**What to work on**
Using the text about Morrigan, please explain in one to three sentences why the rewritten version of the character is completely blunt.

**Text under study**
⟨

Morrigan is one of the most mysterious characters to grace the Dragon Age universe. The seductive mage keeps everyone guessing about her true intentions, and knows more than she lets on. If the cheers following her appearance in Dragon Age: Inquisition’s E3 trailer are any indication, fans are glad to have her back. With so many questions lingering, including Morrigan’s whereabouts since performing the dark ritual to conceive a child, Inquisition is her chance to return to glory. Not only do we catch you on to speed on Morrigan, but we also sat down with BioWare to discuss the creation of one of the most-discussed Dragon Age characters and her role in Dragon Age: Inquisition.

How Morrigan Came To Be

Lead writer David Gaider’s initial vision for Morrigan was vastly different from the defiant and vociferous woman he presented in Dragon Age: Origins. Strangely enough, Gaider first wrote Morrigan much like her nemesis: Flemeth, the woman who raised her. “Remember meeting Flemeth and she’s talking in circles and kind of out there? I had Morrigan kind of the same way,” says lead writer David Gaider. “She would never give you anything straight.” 

Gaider wanted players to wonder what she was talking about every time she opened her mouth, but soon decided with the team that the whimsical Morrigan just wasn’t working. Gaider had to completely rewrite her, and he liked the idea of having a character speak obtusely, so he came up with a compromise. “I decided rather than make her like Flemeth, [I’d] make her a teenage girl who just resents her mother. [She’s] completely blunt because she doesn’t like that her mother talks in circles,” Gaider says.

With one hurdle for Morrigan overcome, the team was on to the next: Finding the perfect voice. BioWare considers this one of the most critical elements to a character. “Morrigan took forever to cast,” Gaider says. At one point BioWare settled on a different voice actress, but like Morrigan’s initial conception, decided she just wasn’t working for what they envisioned. But then Claudia Black (the actress who portrays Aeryn Sun in Farscape) came along in an unexpected way. “She did not actually audition for Morrigan,” Gaider says. Instead, Black sent in a recording she had done to let BioWare know she’d be interested in future projects. “We listened to it and were like, ‘that would be perfect.’ And of course I watched Farscape, so that was just great,” Gaider recalls. 

Even with time away, Black came back for Inquisition’s trailer and delivered exactly what BioWare needed. “She falls right into that space again and she just has that whiskey voice that works so well,” Gaider says. “Every now and then you get a voice actor who just hits it out of the park the first time and makes what you wrote better,” Gaider adds. 

The Morrigan We Know 

Fans quickly became captivated by Morrigan’s mystique and sharp tongue, especially in her banter with fellow party member Alistair. Part of what makes Morrigan tick is her backstory and position within the Dragon Age world. Magic is feared in Thedas, and as a way to have keep their power in check, all mages are required to enroll in the Circle of Magi. Unsurprisingly, Morrigan refuses to comply, making her an apostate – a rogue mage – isolated from civilization. Morrigan’s upbringing is drastically different than most characters you encounter in Dragon Age, and she clearly hasn’t had many interactions or relationships with others because of it. 

Most noticeably, Morrigan has a strained relationship with Flemeth, but Morrigan is unsure if the witch is actually her mother. When your caretaker is a legendary shapeshifting witch who is rumored to kill men through fear alone, it’s hard not to pick up on her tactics and resent her power. Whether Morrigan or Flemeth can be trusted is a lingering question, as they always seem to have ulterior motives.

⟩

**Supplied data**
⟨

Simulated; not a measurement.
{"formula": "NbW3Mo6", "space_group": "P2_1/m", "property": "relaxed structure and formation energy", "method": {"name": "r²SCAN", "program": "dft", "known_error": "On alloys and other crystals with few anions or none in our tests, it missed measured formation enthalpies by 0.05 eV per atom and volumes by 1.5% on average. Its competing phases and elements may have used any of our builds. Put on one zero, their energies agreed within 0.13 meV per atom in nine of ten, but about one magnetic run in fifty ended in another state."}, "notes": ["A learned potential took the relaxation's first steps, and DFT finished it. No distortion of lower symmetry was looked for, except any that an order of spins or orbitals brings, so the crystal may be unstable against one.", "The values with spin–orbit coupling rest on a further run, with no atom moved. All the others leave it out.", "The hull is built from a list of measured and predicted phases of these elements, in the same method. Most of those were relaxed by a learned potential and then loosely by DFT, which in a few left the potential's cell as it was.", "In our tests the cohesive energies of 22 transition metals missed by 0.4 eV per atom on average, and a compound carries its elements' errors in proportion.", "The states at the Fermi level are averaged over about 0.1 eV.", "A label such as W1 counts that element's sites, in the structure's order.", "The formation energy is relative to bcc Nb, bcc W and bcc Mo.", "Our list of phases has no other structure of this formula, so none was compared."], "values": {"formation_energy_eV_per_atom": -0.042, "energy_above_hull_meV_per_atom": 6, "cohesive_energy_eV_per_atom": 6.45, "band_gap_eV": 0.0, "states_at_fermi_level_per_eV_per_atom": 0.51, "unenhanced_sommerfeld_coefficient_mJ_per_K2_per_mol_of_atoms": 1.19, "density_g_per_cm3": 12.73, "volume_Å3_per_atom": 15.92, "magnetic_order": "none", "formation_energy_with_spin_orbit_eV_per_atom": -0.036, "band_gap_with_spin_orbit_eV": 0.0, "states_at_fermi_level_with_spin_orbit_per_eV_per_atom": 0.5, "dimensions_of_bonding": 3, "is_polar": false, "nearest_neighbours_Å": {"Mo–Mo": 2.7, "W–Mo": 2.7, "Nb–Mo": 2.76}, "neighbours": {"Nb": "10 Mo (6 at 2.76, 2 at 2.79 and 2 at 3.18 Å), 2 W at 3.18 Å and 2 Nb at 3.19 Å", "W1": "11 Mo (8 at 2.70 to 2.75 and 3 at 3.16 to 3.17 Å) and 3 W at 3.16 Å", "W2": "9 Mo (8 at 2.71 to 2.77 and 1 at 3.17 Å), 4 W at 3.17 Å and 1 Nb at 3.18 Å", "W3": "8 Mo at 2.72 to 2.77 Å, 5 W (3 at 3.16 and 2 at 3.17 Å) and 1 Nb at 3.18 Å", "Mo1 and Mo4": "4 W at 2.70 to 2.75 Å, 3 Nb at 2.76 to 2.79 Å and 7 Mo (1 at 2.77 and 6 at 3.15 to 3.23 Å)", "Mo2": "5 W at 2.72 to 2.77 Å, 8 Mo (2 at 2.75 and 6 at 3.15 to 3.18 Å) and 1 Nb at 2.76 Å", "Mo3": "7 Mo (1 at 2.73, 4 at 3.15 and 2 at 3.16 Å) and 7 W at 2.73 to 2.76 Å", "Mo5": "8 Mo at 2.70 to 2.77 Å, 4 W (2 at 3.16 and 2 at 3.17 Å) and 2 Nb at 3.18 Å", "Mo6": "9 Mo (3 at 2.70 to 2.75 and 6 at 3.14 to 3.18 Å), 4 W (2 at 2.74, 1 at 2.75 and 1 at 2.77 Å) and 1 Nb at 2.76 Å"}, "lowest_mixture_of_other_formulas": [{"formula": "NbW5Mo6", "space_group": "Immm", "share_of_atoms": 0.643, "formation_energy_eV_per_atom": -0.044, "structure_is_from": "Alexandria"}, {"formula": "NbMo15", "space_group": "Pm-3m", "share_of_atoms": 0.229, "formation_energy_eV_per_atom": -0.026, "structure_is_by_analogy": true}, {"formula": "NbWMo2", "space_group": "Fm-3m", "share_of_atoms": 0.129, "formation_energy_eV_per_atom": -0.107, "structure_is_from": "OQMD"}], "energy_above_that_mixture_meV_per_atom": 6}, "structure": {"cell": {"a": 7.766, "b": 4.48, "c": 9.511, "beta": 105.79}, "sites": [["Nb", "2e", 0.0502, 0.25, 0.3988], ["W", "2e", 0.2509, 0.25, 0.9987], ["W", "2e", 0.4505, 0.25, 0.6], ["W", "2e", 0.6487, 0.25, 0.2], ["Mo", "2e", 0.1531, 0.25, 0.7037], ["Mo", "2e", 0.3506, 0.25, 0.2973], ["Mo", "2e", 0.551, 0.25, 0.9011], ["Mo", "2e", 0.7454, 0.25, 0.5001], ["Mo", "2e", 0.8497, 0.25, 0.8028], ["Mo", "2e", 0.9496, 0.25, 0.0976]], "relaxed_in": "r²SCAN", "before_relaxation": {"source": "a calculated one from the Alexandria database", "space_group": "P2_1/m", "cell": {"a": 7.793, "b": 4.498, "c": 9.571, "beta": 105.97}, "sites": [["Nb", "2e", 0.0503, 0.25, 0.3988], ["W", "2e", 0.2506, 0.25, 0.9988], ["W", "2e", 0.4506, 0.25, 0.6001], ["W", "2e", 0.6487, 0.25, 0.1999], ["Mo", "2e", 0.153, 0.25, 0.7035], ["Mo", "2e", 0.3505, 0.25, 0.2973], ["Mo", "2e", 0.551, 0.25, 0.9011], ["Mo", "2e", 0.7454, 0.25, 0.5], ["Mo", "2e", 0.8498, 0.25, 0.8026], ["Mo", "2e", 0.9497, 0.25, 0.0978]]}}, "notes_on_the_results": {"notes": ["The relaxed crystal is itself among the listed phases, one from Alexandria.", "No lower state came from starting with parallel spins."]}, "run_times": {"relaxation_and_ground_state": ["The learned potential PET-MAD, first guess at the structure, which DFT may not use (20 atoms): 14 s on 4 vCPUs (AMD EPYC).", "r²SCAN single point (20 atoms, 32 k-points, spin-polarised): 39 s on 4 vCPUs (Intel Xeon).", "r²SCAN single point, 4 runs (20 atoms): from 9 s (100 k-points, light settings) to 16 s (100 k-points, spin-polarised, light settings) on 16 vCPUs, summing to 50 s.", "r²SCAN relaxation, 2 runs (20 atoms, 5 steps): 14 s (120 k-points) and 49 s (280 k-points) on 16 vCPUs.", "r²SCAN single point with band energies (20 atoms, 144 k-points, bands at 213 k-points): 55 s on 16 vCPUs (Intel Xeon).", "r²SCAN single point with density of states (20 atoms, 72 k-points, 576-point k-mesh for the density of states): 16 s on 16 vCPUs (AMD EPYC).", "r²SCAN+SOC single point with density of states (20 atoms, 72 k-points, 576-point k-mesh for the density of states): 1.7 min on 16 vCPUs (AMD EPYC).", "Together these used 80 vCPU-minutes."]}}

⟩

**Response to this exercise**
Morrigan is completely blunt because she doesn't like that her mother talks in circles. Gaider decided to make her a teenage girl who resents her mother rather than make her like Flemeth.